Dreams

Last night had I had such vivid dreams I’m still pondering them.

One involved a long journey through a long and freezing cold river – which I navigated, alternately, by swimming and running across ice before finally reaching a land mass where I was promptly rescued via helicopter by an outspoken kidnapping survivor and advocate for women’s rights whose face was such an immense comfort to me I was willing to drop back to the ground temporarily when the wire to which I was clinging approached a power line, knowing that she would ensure I would be retrieved. And I was. After my rescue, I attended a celebratory party I could hardly force myself to leave, so encouraging and heavenly was the feeling of being surrounded by people who I felt – in contrast to so many media stars today – genuinely cared about mankind and, therefore, my well-being. I sat down and worked on a puzzle that was peculiar for the way its pieces – rather than having been cut with precision from some sort of rigid cardboard or wood – were made of pliable, clay-like material and were so few in number it hardly looked like they could fill the puzzle’s extents. To me, this felt like a hint at the way God’s grace can mold any of our lives to work in His plan, but that there do seem to need to be more people who give their lives over to Him, and do so more wholeheartedly, working on the condition of their respective hearts and taking action in the world when needed.

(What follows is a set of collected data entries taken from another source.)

DFT results

Pd2TeSeS2, freestanding sheet, biaxial strain ε∥ = +1%
functional: PBE0@PBE
theoretical Eg^dir: 2.982 eV

ZrHfBa2O6 in P4/mmm, no. 123
functional: SCAN
theoretical Eg^dir: 4.035 eV

GeC in P63/mmc, no. 194
functional: r2SCAN+D3(BJ)
theoretical Eg^dir: 1.431 eV

MgNaHBr2 in Pmmm, no. 47, under 1.5 GPa pressure
functional: HSE06@PBE
theoretical Eg^dir: 5.202 eV

Bi3SbTe6, freestanding sheet, uniaxial strain εxx = -1.2%, x ∥ shortest lattice vector
functional: HSE06@PBE
theoretical Eg^dir: 1.593 eV

SnSrF4 in R-3m, no. 166
functional: HSE06@PBE
theoretical Eg^dir: 5.077 eV

GaAlIn2O6 in Cm, no. 8, (100) in-plane biaxial strain of +4.5%, no out-of-plane cell relaxation
functional: WC
theoretical Eg^dir: 1.382 eV

TiO2 in I41/amd, no. 141, keeping the HfO2 lattice
functional: GW (G₀W₀@PBE)
theoretical Eg^dir: 3.132 eV
experimental value: unstrained TiO2 (anatase, I41/amd): smallest direct gap = 3.98 eV (experiment quoted from earlier work)

CuAu-ordered Ga2PAs, (100) in-plane biaxial strain of +2%
functional: GW (G₀W₀@PBE)
theoretical Eg^dir: 1.119 eV
experimental value: GaP0.5As0.5 (alloy, F-43m): smallest direct gap = 2.04 eV (polycrystal, 1e+17 carriers per cm³, 300 K, electroreflectance)

Mo3WS6Se2 in Cm, no. 8, under 6 GPa pressure
functional: PBE+D3(BJ)
theoretical Eg^dir: 1.279 eV

cubic ZrBaO3 in Pm-3m, no. 221, (001) in-plane biaxial strain of -1.5%
functional: GGA-PBE
theoretical Eg^dir: 3.353 eV
experimental value: unstrained ZrBaO3 (cubic perovskite, Pm-3m): smallest direct gap = 4.89 eV (UV-visible transmittance)

LuAlO3 in P-3m1, no. 164
functional: mBJ
theoretical Eg^dir: 4.926 eV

Later, I dreamed I had a roommate who, after I’d prepared a cup of tea for myself just the way I wanted it, spilled this onto the floor on purpose for seemingly no other purpose than to cause agitation. Angry, I retreated to another room and prayed about what to do, having expected the answer would be to confront this person but feeling specifically guided to refrain from doing so. Why? I wondered. This is so unfair. Certainly I should say something. But I did not feel I had permission to proceed and forced myself to obey.

Then I woke up.

I should have known, of course. Nothing good comes of anger and, while I’m trying to do a better job of doing a heart check before taking action generally (I need to get better about this), I believe it’s true that anytime one is behaving out of a feeling of being “triggered,” or, emotionally comprimised, whatever moves they make, while redeemable, seem to be unadvisable in the moment.

I recognize it is no longer en vogue to say that anything but physical violence has left one feeling unsafe, but I’ve been working through feelings, lately, of feeling unsafe anytime I see a reference to one or another TV news anchor who’s seemed so intent on preventing the women’s movement in corporate journalism from being healed fully. How is it that these are some of the world’s most prominent voices?, I wonder.

But I’ve felt reminded lately of guidance I heard years ago from a preacher I love who recommended watching a television personality on mute before deciding whether or not to listen to what they have to say. If they are enraged, for example, it’s most important to listen to one’s heart, but it may be wise simply to tune out in favor of calmer messages.

I’m so grateful for my dream-reminder of how essential it is to remember how distorting emotions can be to my judgment but, too, for affirmation of where I feel most comfortable turning for human connection – perhaps for the same reason.